Today, Aimee Betro, 45, an American woman from Wisconsin, was convicted in the failed assassination attempt against Ali.
A jury in a court in Birmingham found her guilty of conspiracy to murder, firearm possession, and importing ammunition after a three-week trial.
Prosecutors say the botched attack, on September 7, 2019, was the culmination of a feud between two families in England’s Midlands region that had started the previous year with a fistfight in a Birmingham clothing store owned by Ali’s father.
In that episode, Mohammed Aslam, 56, and his son Mohammed Nazir, 31, were injured.

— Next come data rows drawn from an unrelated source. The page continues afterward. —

## BeZnS2 in Cm
GGA-PBEsol results
bulk modulus B_0: 87 GPa

## CdHg3Zn2S6 in P3m1
PET-MAD-S 1.6 (machine-learned potential) results
bulk modulus B_0: 61 GPa

## CdB2O4 (cadmium metaborate) in Cccm, under uniaxial strain of +0.8% in the [100] direction
GGA-PBEsol results
E(ε) − E(0): 0.831 meV/atom
uniaxial stress (tension positive): 3.560 GPa

## IrCuSn4 in P4/mmm
GGA-PBEsol results
frequency of the lowest Γ-point optical mode (negative values denote imaginary frequencies): 71.83 cm-1
phonon contribution to the basal-plane electrical resistivity at room temperature: 19.19 μΩ cm
ρ_ph(300 K) along c: 13.82 μΩ cm
dimensionless electron–phonon coupling λ_el-ph: 0.371
300 K electron mean free path: 10.12 nm

## Ba2Zn3 in P-3m1
r²SCAN results
bulk resistivity at room temperature: 60.9 μΩ cm

## Ba2AlTaO6 (barium aluminum tantalate) in Fm-3m, under an applied pressure of 15 GPa
GGA-PBEsol results
frequency of the lowest Γ-point optical mode (negative values denote imaginary frequencies): 152.4 cm-1
average κ_L at room temperature: 16.21 W m-1 K-1
average lattice thermal conductivity of the isotopically pure crystal at room temperature: 16.31 W m-1 K-1

## CaSnO3 (calcium tin oxide) in R-3
HSE results
formation energy: -2.30 eV/atom

## MgGa2Se3Te in P1, +1.5% uniaxial strain along [010]
SCAN+rVV10 results
atomic volume: 27.0 A^3/atom

## Pt7Ni2 in P-31m, (11-20) in-plane biaxial strain of +0.8%
r²SCAN results
atomic volume: 14.7 A^3/atom

## FeNiP in P-62m
SevenNet-0 (machine-learned potential) results
atomic volume: 10.9 A^3/atom

## K2PtC2 in P-3m1
PET-OMAD-S (machine-learned potential) results
formation energy: -0.03 eV/atom

## MgHgTe2 in P-4m2, +0.5% biaxial strain in the (001) plane
BLYP results
computed E_gap: 0.52 eV

## CsKTiF6 in P312
r²SCAN results
atomic volume: 21.7 A^3/atom

## Hg3PbS3Te in Pmn2_1
HSE results
average electron effective mass: 0.32 m_e

## zinc-blende GaAs in F-43m
GGA-PBEsol results
average κ_L at room temperature: 36.87 W m-1 K-1
average lattice thermal conductivity of the isotopically pure crystal at room temperature: 37.63 W m-1 K-1
observed: thermal conductivity = 0.46 W/(cm K) (high resistivity)

## NaLiCdO2 in P3m1, (11-20) in-plane biaxial strain of -3%
AM05 results
atomic volume: 12.2 A^3/atom

## Zr3BC3 in P4/mmm
PET-OMAD-S (machine-learned potential) results
atomic volume: 12.0 A^3/atom

## Y2Co3RuP4 in C222
HSE results
magnetization M: 0.25 μ_B/atom

## LaIn2Al in P4/mmm
HSE results
elastic stiffness constant C33: 102.7 GPa
elastic stiffness constant C44: 36.17 GPa
ν_VRH: 0.240
aggregate compressional wave velocity V_P: 4.043 km s⁻¹
polycrystalline shear wave velocity: 2.364 km s⁻¹
θ_D^el: 265.8 K

## ZrTa3Nb4 in P4/mmm
r²SCAN results
atomic volume: 18.5 A^3/atom

## TaMoIr10 in C2/m
SevenNet-0 (machine-learned potential) results
atomic volume: 14.9 A^3/atom

## Mg4RhCu in P4/mmm
DFT-LDA results
density of electronic states g(E) within roughly 0.2 eV on either side of the Fermi level: 0.280 states/eV per atom

## ordered Ag2ZnSiSe1.5S2.5 in P1
r²SCAN results
static relative permittivity: 8.9

## NiY2SiO6 in R-3
PBEsol+SOC results
maximum site-projected spin moment: 1.539 μ_B
magnitude of the largest atomic orbital magnetic moment: 0.136 μ_B

## InAl2N3 in P3m1, under uniaxial strain of +1% in the [0001] direction
WC results
E(ε) − E(0): 1.214 meV/atom
uniaxial stress (tension positive): 3.399 GPa

## CaFe2Si2 in I4/mmm
GGA-PBEsol results
remark: without LO-TO splitting
highest phonon wavenumber at q = 0 (without LO–TO splitting): 413 cm-1

## ordered In0.4Ga0.6P0.8Sb0.2 in R3m, (0001) in-plane biaxial strain of -0.8%
SOGGA results
frequency of the lowest Γ-point optical mode (negative values denote imaginary frequencies): 36.27 cm-1

## ordered Rb2NaAs0.5P0.5 in P-6m2
PET-OMat-S+D3(BJ) (machine-learned potential) results
bulk modulus B_0: 15 GPa

## W2PtAg in Amm2
vdW-DF3-opt2 results
remark: doubtful: it includes the strain energy of another functional's geometry
formation energy: 0.33 eV/atom

## Sr2RuGa in R3m
r²SCAN results
remark: without LO-TO splitting
highest phonon wavenumber at q = 0 (without LO–TO splitting): 246 cm-1

## FeCoNi2 in P4/mmm
GGA-PBEsol results
frequency of the lowest Γ-point optical mode (negative values denote imaginary frequencies): 202.3 cm-1

## Zn2CdHgS4 in P-42m
HSE results
formation energy: -0.73 eV/atom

In the aftermath, they decided to exact revenge through a murder plot targeting Ali’s father or other members of the family, the police said. The assassin they chose was far from local.
Betro, who is from the city of West Allis, about 10km outside Milwaukee, had struck up an online relationship with Nazir and previously had visited him in 2018.
Nazir and his father were sentenced for their part in the plot last November, with Aslam receiving a 10-year prison sentence and Nazir 32 years for offences including conspiracy to murder.
By then, investigators had already identified Betro as the shooter and had launched an international search.
Security camera footage and data from the three plotters’ mobile phones showed that Betro had arrived in Britain on a flight that landed at Manchester Airport on August 22, 2019.
Alastair Orencas, a detective from West Midlands Police, said Betro initially passed herself off as a tourist, “posting pictures and video of landmarks such as the London Eye”.
But the whole time, he said, “her real purpose was to commit murder”.
Preparations intensified on September 4, 2019, when Betro met Nazir in his hometown, Derby, 65km north of the Ali family’s house.
A video recorded on Nazir’s mobile phone showed a gun being test-fired in a wasteland near a main road.
The weapon jammed during filming, prosecutors said, just as it would in the assassination attempt three days later.
On the morning of September 7, 2019, Betro left her hotel wearing a summer dress and went to purchase a second-hand Mercedes E240 that would become her getaway vehicle, using a false name, “Becky Booth”.
Later that day, the car was recorded by closed-circuit security cameras driving repeatedly past the victim’s home in a convoy with Nazir’s red Volvo.
As darkness started to fall, Betro’s co-conspirators left. She parked the Mercedes and covered her face with a niqab, a type of Islamic veil. Then she lay in wait until Ali arrived home at 8.10pm.
After her failed first attempt, Betro drove away, later abandoning the Mercedes and changing her clothes, prosecutors said. She returned to Ali’s house in a taxi shortly after midnight.
She ordered the cab to wait some distance from the house. Then she opened fire on Ali’s home, sending three bullets flying through its front windows, into the living room and an upstairs bedroom. Nobody was hit.
After Betro returned to the taxi, she sent Ali’s father taunting messages. “Where are you hiding,” she wrote, and, “Stop playing hide ‘n’ seek you’re lucky it jammed.”
Betro left Britain hours after the shooting, and Nazir joined her in the United States three days later.
Prosecutors said that the pair then attempted to frame another man for attempted assassination, mailing him ammunition and gun components from Illinois under a false name and tipping off the British police.
Nazir was arrested when he returned to Britain on October 13, 2019. Betro remained on the run for five years.
She was tracked down in Armenia last summer and extradited to England. She will be sentenced on August 21.
Sidaway, the prosecutor, said the conviction was the “culmination of years of hard work doggedly pursuing Betro across countries and borders”.
No payments to Betro were ever found, and the reason for her agreeing to carry out the hit – which she denied any involvement in – remains a mystery.
“Only she knows what truly motivated her,” Sidaway said, “or what she sought to gain from becoming embroiled in a crime that meant she travelled hundreds of miles from Wisconsin to Birmingham, to execute an attack on a man she did not know”.